## TASK DESCRIPTION
Every line of the data must be copied exactly.

## SUPPLIED INFORMATION

§ §

Computed values

HSE06 hybrid DFT run on ScGa2Y3N6 (Cm) finished: theoretical smallest direct gap = 2.853 eV
r2SCAN+rVV10 run on TiMoTe4 (Pmn2_1, no. 31) (remark: doubtful: it includes the strain energy of another functional's geometry) finished: formation energy = -0.43 eV/atom
PBE+U run on Sr2Mn2O5 (Pbam), +1.5% biaxial strain in the (010) plane (remark: not the ground state) finished: largest spin moment on one atom = 3.823 μB; vs experimental value: unstrained Sr2Mn2O5 (Pbam): ordered moment 3.44 μB (for Mn, 20 K, neutron powder diffraction)
GGA-PBE run on Fe4Co3 (R-3m), at 2.5 GPa finished: volume = 11.3 Å³/atom
mBJ run on CdHg3Se4 (P-43m, no. 215), (001) biaxial strain, ε∥ = -1.5%, ε⊥ = 0 finished: theoretical smallest direct gap = 0.497 eV
GGA-PBEsol run on Sc2LuAlO6 (P-6m2), +3% uniaxial strain along [0001], other dimensions held finished: mean electron effective mass = 0.59 m_e
GFN1-xTB (tight binding) run on 3R-WS2 (R3m) finished: bulk modulus = 62 GPa; vs experimental value: WS2 (P63/mmc): bulk modulus 61 GPa
rSCAN run on rubidium cadmium bromide (P6_3/mmc, no. 194) finished: volume = 34.0 Å³/atom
DFT results

SrCoCuGe2 in I-4m2, No. 119 was studied in r2SCAN meta-GGA, where its Co quadrupolar coupling constant CQ (absolute value) equals 57.3 MHz, its highest ν_NQR(Co) equals 12.3 MHz, its electric field gradient Vzz at Cu equals 0.51 ×10²¹ V/m², its EFG asymmetry (Cu) equals 0.58, its Cu quadrupolar coupling constant CQ (absolute value) equals 2.71 MHz and its highest ν_NQR(Cu) equals 1.43 MHz.
Within r²SCAN+rVV10, MnZrSe3 in P21/m, No. 11 is found to have a Zr quadrupolar coupling constant CQ (absolute value) of 6.88 MHz and a highest ν_NQR(Zr) of 1.91 MHz.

Calculated properties

* SnPbSi$_6$ [R3m]: DFT (LDA) bulk modulus B 73 GPa
* TiMoS$_4$ [P-6m2]: GFN1-xTB (tight binding) (remark: doubtful: it relaxed to a cell whose proportions differ from the given one's by over 8%) bulk modulus B 54 GPa
* B$_2$NP [P-6m2]: DFT (LDA) bulk modulus B 95 GPa
* YSc2N3 [Immm]: MACE-MPA-0 (machine-learned potential) bulk modulus B 188 GPa
* NiAuIn$_2$ [P2/m]: PET-OMat-S (machine-learned potential) bulk modulus B 87 GPa
* Cd3HgSTe3 [Pm]: PET-OMAD-S (machine-learned potential) bulk modulus B 43 GPa
* LiAg$_2$ [P-3m1]: PET-OMAD-S (machine-learned potential) bulk modulus B 68 GPa
* W$_3$MoO$_{12}$ [P4/mmm]: PET-OMat-S (machine-learned potential) bulk modulus B 213 GPa
* KNaHI [P4mm]: DFT-PBE bulk modulus B 12 GPa
* Hg2ZnSTe2 [P3m1]: MACE-MPA-0+D3(BJ) (machine-learned potential) bulk modulus B 41 GPa
* SrSnHf2O6 [P4/mmm]: SevenNet-l3i5 (machine-learned potential) bulk modulus B 164 GPa
* CSi3 [P-4m2]: GFN1-xTB (tight binding) bulk modulus B 129 GPa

Computed values

Task: estimate the rev-vdW-DF2 result for the PF$_{2}$O/Ru(0001) adsorption system (remark: this method missed its lab check).
Answer: formation energy (against H2O(g), PH3(g), HF(g) and H2(g)) -3.19 eV

Task: estimate the rev-vdW-DF2 result for MoCp(CO) adsorbed on Mo(111) (remark: this method missed its lab check).
Answer: formation energy (against Mo(s), CH4(g), H2O(g) and H2(g)) 4.60 eV

Q: What does rev-vdW-DF2 give for Ti(CH3C(CH2)CH3)Br3 adsorbed on Al-terminated γ-TiAl(110) (remark: this method missed its lab check; some starts fell apart, so it may be short-lived)?
A: The formation energy (against Ti(s), HBr(g), CH4(g) and H2(g)) is -2.71 eV.

Q: What does HSE06 give for low-density amorphous InGaZnO$_{4}$ (mass density 4.75 g/cm³) containing an F_i defect (site where it relaxes to a fluoride ion in charge state -1, F coordinated to two In atoms at 2.16 and 2.24 Å, E$_{F}$ at the CBM, relative to ½F$_{2}$) (remark: a learned potential made the glass; not checked against measurements; one site in one model)?
A: The formation energy (charge -1) is -3.35 eV.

Simulation summary

compound	space group	case	functional	sulfur adsorption energy E_ads at the HSE06-D4 level [eV]
epsilon1-copper germanide	Pmmn	(001) slab	the study of adsorption in HSE06+D4 (starting from r2SCAN's structures)	-0.95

Simulation summary

| Crystal | Space group | Functional | Remark | Maximum zone-center phonon frequency (no LO-TO splitting) [1/cm] |
|---|---|---|---|---|
| BaMgGeO4 | I-4 | r2SCAN | without LO-TO splitting | 794 |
Calculated properties

cluster of 3 In atoms on W(110), energetically best mounded or standing shape by r²SCAN+rVV10 => min. d(In–In), intracluster 2.87 Å, shortest bond length to surface W 2.73 Å, cluster net charge from Bader analysis 0.21 e, net spin magnetization of the cluster by Hirshfeld partitioning 0.0 Bohr magnetons, adhesion energy relative to the free cluster frozen in its supported geometry (positive = bound) 6.02 eV
In_3/MgO(100) (clean surface), energetically best mounded or standing shape by r²SCAN+rVV10 => min. d(In–In), intracluster 2.85 Å, shortest bond length to surface O 2.37 Å, cluster net charge from Bader analysis -0.13 e, net spin magnetization of the cluster by Hirshfeld partitioning 0.8 Bohr magnetons, adhesion energy relative to the free cluster frozen in its supported geometry (positive = bound) 1.61 eV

§ §

## RESPONSE TO THIS TASK
Computed values

HSE06 hybrid DFT run on ScGa2Y3N6 (Cm) finished: theoretical smallest direct gap = 2.853 eV
r2SCAN+rVV10 run on TiMoTe4 (Pmn2_1, no. 31) (remark: doubtful: it includes the strain energy of another functional's geometry) finished: formation energy = -0.43 eV/atom
PBE+U run on Sr2Mn2O5 (Pbam), +1.5% biaxial strain in the (010) plane (remark: not the ground state) finished: largest spin moment on one atom = 3.823 μB; vs experimental value: unstrained Sr2Mn2O5 (Pbam): ordered moment 3.44 μB (for Mn, 20 K, neutron powder diffraction)
GGA-PBE run on Fe4Co3 (R-3m), at 2.5 GPa finished: volume = 11.3 Å³/atom
mBJ run on CdHg3Se4 (P-43m, no. 215), (001) biaxial strain, ε∥ = -1.5%, ε⊥ = 0 finished: theoretical smallest direct gap = 0.497 eV
GGA-PBEsol run on Sc2LuAlO6 (P-6m2), +3% uniaxial strain along [0001], other dimensions held finished: mean electron effective mass = 0.59 m_e
GFN1-xTB (tight binding) run on 3R-WS2 (R3m) finished: bulk modulus = 62 GPa; vs experimental value: WS2 (P63/mmc): bulk modulus 61 GPa
rSCAN run on rubidium cadmium bromide (P6_3/mmc, no. 194) finished: volume = 34.0 Å³/atom
DFT results

SrCoCuGe2 in I-4m2, No. 119 was studied in r2SCAN meta-GGA, where its Co quadrupolar coupling constant CQ (absolute value) equals 57.3 MHz, its highest ν_NQR(Co) equals 12.3 MHz, its electric field gradient Vzz at Cu equals 0.51 ×10²¹ V/m², its EFG asymmetry (Cu) equals 0.58, its Cu quadrupolar coupling constant CQ (absolute value) equals 2.71 MHz and its highest ν_NQR(Cu) equals 1.43 MHz.
Within r²SCAN+rVV10, MnZrSe3 in P21/m, No. 11 is found to have a Zr quadrupolar coupling constant CQ (absolute value) of 6.88 MHz and a highest ν_NQR(Zr) of 1.91 MHz.

Calculated properties

* SnPbSi$_6$ [R3m]: DFT (LDA) bulk modulus B 73 GPa
* TiMoS$_4$ [P-6m2]: GFN1-xTB (tight binding) (remark: doubtful: it relaxed to a cell whose proportions differ from the given one's by over 8%) bulk modulus B 54 GPa
* B$_2$NP [P-6m2]: DFT (LDA) bulk modulus B 95 GPa
* YSc2N3 [Immm]: MACE-MPA-0 (machine-learned potential) bulk modulus B 188 GPa
* NiAuIn$_2$ [P2/m]: PET-OMat-S (machine-learned potential) bulk modulus B 87 GPa
* Cd3HgSTe3 [Pm]: PET-OMAD-S (machine-learned potential) bulk modulus B 43 GPa
* LiAg$_2$ [P-3m1]: PET-OMAD-S (machine-learned potential) bulk modulus B 68 GPa
* W$_3$MoO$_{12}$ [P4/mmm]: PET-OMat-S (machine-learned potential) bulk modulus B 213 GPa
* KNaHI [P4mm]: DFT-PBE bulk modulus B 12 GPa
* Hg2ZnSTe2 [P3m1]: MACE-MPA-0+D3(BJ) (machine-learned potential) bulk modulus B 41 GPa
* SrSnHf2O6 [P4/mmm]: SevenNet-l3i5 (machine-learned potential) bulk modulus B 164 GPa
* CSi3 [P-4m2]: GFN1-xTB (tight binding) bulk modulus B 129 GPa

Computed values

Task: estimate the rev-vdW-DF2 result for the PF$_{2}$O/Ru(0001) adsorption system (remark: this method missed its lab check).
Answer: formation energy (against H2O(g), PH3(g), HF(g) and H2(g)) -3.19 eV

Task: estimate the rev-vdW-DF2 result for MoCp(CO) adsorbed on Mo(111) (remark: this method missed its lab check).
Answer: formation energy (against Mo(s), CH4(g), H2O(g) and H2(g)) 4.60 eV

Q: What does rev-vdW-DF2 give for Ti(CH3C(CH2)CH3)Br3 adsorbed on Al-terminated γ-TiAl(110) (remark: this method missed its lab check; some starts fell apart, so it may be short-lived)?
A: The formation energy (against Ti(s), HBr(g), CH4(g) and H2(g)) is -2.71 eV.

Q: What does HSE06 give for low-density amorphous InGaZnO$_{4}$ (mass density 4.75 g/cm³) containing an F_i defect (site where it relaxes to a fluoride ion in charge state -1, F coordinated to two In atoms at 2.16 and 2.24 Å, E$_{F}$ at the CBM, relative to ½F$_{2}$) (remark: a learned potential made the glass; not checked against measurements; one site in one model)?
A: The formation energy (charge -1) is -3.35 eV.

Simulation summary

compound	space group	case	functional	sulfur adsorption energy E_ads at the HSE06-D4 level [eV]
epsilon1-copper germanide	Pmmn	(001) slab	the study of adsorption in HSE06+D4 (starting from r2SCAN's structures)	-0.95

Simulation summary

| Crystal | Space group | Functional | Remark | Maximum zone-center phonon frequency (no LO-TO splitting) [1/cm] |
|---|---|---|---|---|
| BaMgGeO4 | I-4 | r2SCAN | without LO-TO splitting | 794 |
Calculated properties

cluster of 3 In atoms on W(110), energetically best mounded or standing shape by r²SCAN+rVV10 => min. d(In–In), intracluster 2.87 Å, shortest bond length to surface W 2.73 Å, cluster net charge from Bader analysis 0.21 e, net spin magnetization of the cluster by Hirshfeld partitioning 0.0 Bohr magnetons, adhesion energy relative to the free cluster frozen in its supported geometry (positive = bound) 6.02 eV
In_3/MgO(100) (clean surface), energetically best mounded or standing shape by r²SCAN+rVV10 => min. d(In–In), intracluster 2.85 Å, shortest bond length to surface O 2.37 Å, cluster net charge from Bader analysis -0.13 e, net spin magnetization of the cluster by Hirshfeld partitioning 0.8 Bohr magnetons, adhesion energy relative to the free cluster frozen in its supported geometry (positive = bound) 1.61 eV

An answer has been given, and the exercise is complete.